| Questions on the material |
1. List every item given under "Proven experience in:" in the Data Engineer III job ad.
2. Use the Data Engineer III job ad to answer these questions.
(a) Which two cities are named as locations?
(b) Which four core AWS services are listed under "Experience/Skills"?
(c) Which two Honours Degree options appear under "Ideal to have"?

(Excerpted text Opens)

Datafin

Data Engineer III – Platform (CPT/JHB)

IT – Analyst, Data Management
Cape Town – Western Cape ~ Johannesburg – Gauteng

ENVIRONMENT:
A dynamic Financial Services provider seeks a highly analytical Data Engineer III whose core role will entail contributing to the design & development of new cloud workloads for Platform and Product teams, evolving data platforms and empowering data consumers. The successful incumbent must possess a Bachelor’s Degree in IT with a minimum of at least 3 years’ proven experience in Computer Programming and Data Engineering including proven experience in AWS data stack (AWS Glue, AWS Redshift, AWS S3, AWS LakeFormation), Operationalizing Batch and/or Realtime data pipelines, Python, PySpark, or Scala, Version Control in Git, and CI/CD deployment and any Infrastructure as Code tool.
 
DUTIES:
  • Contribute to the design and development of new cloud workloads for Platform and Product teams, to empower data consumers using data platforms to deliver client value.
  • Maintain and manage the existing cloud data environments and enable data producers to easily contribute to these environments.
  • Contribute to evolving the data platforms through sharing of knowledge, contributing new data features, and enhancing/streamlining existing processes e.g., improved re-use of code.
 
REQUIREMENTS:
Qualifications –
  • Bachelor’s Degree in Information Technology or Information Technology – Programming.
 
Experience/Skills –
  • At least 3 years’ proven experience in Computer Programming and Data Engineering, together with a relevant 3-year tertiary qualification OR At least 4 – 5 years’ proven experience in Computer Programming and Data Engineering.
  • Application Development with scripting languages (Python).
  • Relational database management systems.
  • Provisioning cloud resources using Infrastructure as Code (Terraform).
  • Core AWS services (S3, EC2, VPC, IAM).
  • Cloud data lake and warehouse concepts.
  • Software Testing practices.
  • Basic Terminal/bash usage.
  • Software Version Control systems (Git) and deployment tools (CI/CD).
  • Structured vs Unstructured data.
Proven experience in:
  • AWS data stack (AWS Glue, AWS Redshift, AWS S3, AWS LakeFormation).
  • Operationalizing Batch and/or Realtime data pipelines.
  • Python, PySpark, or Scala.
  • Version Control in Git, and CI/CD deployment.
  • Any Infrastructure as Code tool.
 
Ideal to have –
  • Honours Degree in Information Technology – Computer Science or Information Technology – Systems Engineering.
  • At least 3 years’ proven experience in Cloud Data Engineering, particularly in AWS, together with a relevant 3-year tertiary qualification OR At least 4-5 years’ proven experience in Cloud Data Engineering, particularly in AWS.

(Excerpted text Closes)
(Provided records Opens)

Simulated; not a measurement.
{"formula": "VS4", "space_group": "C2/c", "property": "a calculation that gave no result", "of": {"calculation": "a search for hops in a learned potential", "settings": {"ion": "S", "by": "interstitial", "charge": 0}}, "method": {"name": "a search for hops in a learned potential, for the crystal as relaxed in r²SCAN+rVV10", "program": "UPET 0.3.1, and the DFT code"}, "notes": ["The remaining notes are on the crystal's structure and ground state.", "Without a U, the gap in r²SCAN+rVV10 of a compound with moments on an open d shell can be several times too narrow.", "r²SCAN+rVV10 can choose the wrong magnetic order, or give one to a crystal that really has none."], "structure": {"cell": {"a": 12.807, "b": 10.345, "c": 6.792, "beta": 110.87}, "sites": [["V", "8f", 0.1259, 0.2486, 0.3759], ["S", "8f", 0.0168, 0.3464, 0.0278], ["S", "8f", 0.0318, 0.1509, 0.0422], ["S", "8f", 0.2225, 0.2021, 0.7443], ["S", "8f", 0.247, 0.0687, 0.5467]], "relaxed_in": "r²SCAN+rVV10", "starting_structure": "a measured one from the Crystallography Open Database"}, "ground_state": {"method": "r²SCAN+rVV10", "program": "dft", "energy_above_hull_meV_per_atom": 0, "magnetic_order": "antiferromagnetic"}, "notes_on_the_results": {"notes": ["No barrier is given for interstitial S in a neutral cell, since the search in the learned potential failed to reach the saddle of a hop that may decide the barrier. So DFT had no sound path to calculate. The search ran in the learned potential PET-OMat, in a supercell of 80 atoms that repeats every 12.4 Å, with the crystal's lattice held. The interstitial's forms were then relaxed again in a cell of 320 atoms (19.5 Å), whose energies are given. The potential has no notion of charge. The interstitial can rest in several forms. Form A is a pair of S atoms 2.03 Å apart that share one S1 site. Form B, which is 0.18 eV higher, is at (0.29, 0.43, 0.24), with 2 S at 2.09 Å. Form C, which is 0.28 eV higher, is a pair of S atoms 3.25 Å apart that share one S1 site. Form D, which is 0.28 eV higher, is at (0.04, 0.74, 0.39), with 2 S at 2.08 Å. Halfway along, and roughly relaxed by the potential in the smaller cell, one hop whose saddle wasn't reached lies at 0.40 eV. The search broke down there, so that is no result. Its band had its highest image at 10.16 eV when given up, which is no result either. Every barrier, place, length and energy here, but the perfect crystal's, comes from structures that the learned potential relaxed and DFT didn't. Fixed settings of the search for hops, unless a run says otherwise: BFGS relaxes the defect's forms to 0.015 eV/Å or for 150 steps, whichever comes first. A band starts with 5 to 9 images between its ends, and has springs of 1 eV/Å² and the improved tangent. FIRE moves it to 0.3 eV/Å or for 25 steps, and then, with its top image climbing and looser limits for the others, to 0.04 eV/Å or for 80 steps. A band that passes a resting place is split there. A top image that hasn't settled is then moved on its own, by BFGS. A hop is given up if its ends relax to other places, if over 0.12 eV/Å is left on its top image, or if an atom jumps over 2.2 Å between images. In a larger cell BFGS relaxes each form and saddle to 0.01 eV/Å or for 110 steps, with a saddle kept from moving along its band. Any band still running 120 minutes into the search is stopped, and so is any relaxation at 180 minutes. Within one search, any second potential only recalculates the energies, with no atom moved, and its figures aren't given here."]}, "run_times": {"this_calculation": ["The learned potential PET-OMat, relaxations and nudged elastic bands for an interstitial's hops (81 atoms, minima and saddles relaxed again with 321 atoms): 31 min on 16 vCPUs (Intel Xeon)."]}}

(Provided records Closes)
(Provided records Opens)

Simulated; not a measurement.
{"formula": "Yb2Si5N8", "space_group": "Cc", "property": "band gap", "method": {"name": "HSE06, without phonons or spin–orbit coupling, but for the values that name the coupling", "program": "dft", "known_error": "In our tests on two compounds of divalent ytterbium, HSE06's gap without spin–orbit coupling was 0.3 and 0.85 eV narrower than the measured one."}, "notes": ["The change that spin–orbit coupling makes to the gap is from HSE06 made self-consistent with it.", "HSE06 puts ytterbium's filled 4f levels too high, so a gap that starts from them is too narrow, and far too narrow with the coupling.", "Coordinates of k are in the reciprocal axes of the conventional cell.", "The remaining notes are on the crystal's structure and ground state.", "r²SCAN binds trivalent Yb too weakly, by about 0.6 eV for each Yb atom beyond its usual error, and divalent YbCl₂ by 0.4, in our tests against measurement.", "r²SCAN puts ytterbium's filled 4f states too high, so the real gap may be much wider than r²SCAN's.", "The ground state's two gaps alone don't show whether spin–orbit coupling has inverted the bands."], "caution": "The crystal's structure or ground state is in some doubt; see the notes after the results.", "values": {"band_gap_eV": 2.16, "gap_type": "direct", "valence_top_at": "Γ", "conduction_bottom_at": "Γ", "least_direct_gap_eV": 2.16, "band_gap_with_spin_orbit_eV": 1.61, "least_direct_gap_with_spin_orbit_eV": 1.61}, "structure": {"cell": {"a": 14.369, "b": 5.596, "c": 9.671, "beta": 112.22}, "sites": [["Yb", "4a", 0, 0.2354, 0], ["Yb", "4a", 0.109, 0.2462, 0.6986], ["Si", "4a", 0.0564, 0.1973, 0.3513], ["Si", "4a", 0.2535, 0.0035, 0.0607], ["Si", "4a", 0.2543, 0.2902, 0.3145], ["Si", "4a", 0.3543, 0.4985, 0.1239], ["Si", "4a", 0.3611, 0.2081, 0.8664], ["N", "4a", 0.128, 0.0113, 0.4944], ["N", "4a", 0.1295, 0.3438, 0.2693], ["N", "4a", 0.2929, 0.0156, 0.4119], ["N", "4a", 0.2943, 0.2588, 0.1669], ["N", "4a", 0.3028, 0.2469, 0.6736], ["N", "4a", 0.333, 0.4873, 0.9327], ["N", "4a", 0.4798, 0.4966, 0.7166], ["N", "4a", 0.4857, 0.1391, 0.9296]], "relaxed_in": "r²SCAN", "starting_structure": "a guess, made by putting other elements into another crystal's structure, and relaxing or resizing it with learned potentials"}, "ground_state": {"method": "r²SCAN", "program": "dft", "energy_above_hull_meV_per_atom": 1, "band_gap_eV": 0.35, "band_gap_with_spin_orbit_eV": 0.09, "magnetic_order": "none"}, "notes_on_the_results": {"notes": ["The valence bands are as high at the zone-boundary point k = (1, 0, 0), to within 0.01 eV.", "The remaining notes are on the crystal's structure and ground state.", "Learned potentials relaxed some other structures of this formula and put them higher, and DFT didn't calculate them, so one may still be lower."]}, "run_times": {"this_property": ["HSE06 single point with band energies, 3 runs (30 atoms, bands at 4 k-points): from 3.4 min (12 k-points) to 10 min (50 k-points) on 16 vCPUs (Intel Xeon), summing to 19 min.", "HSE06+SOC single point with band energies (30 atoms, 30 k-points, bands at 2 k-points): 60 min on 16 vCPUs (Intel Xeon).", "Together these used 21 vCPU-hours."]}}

(Provided records Closes)

| Answers given |
1.
- AWS data stack (AWS Glue, AWS Redshift, AWS S3, AWS LakeFormation)
- Operationalizing Batch and/or Realtime data pipelines
- Python, PySpark, or Scala
- Version Control in Git, and CI/CD deployment
- Any Infrastructure as Code tool

2.
(a) Cape Town and Johannesburg
(b) S3, EC2, VPC and IAM
(c) Information Technology – Computer Science, or Information Technology – Systems Engineering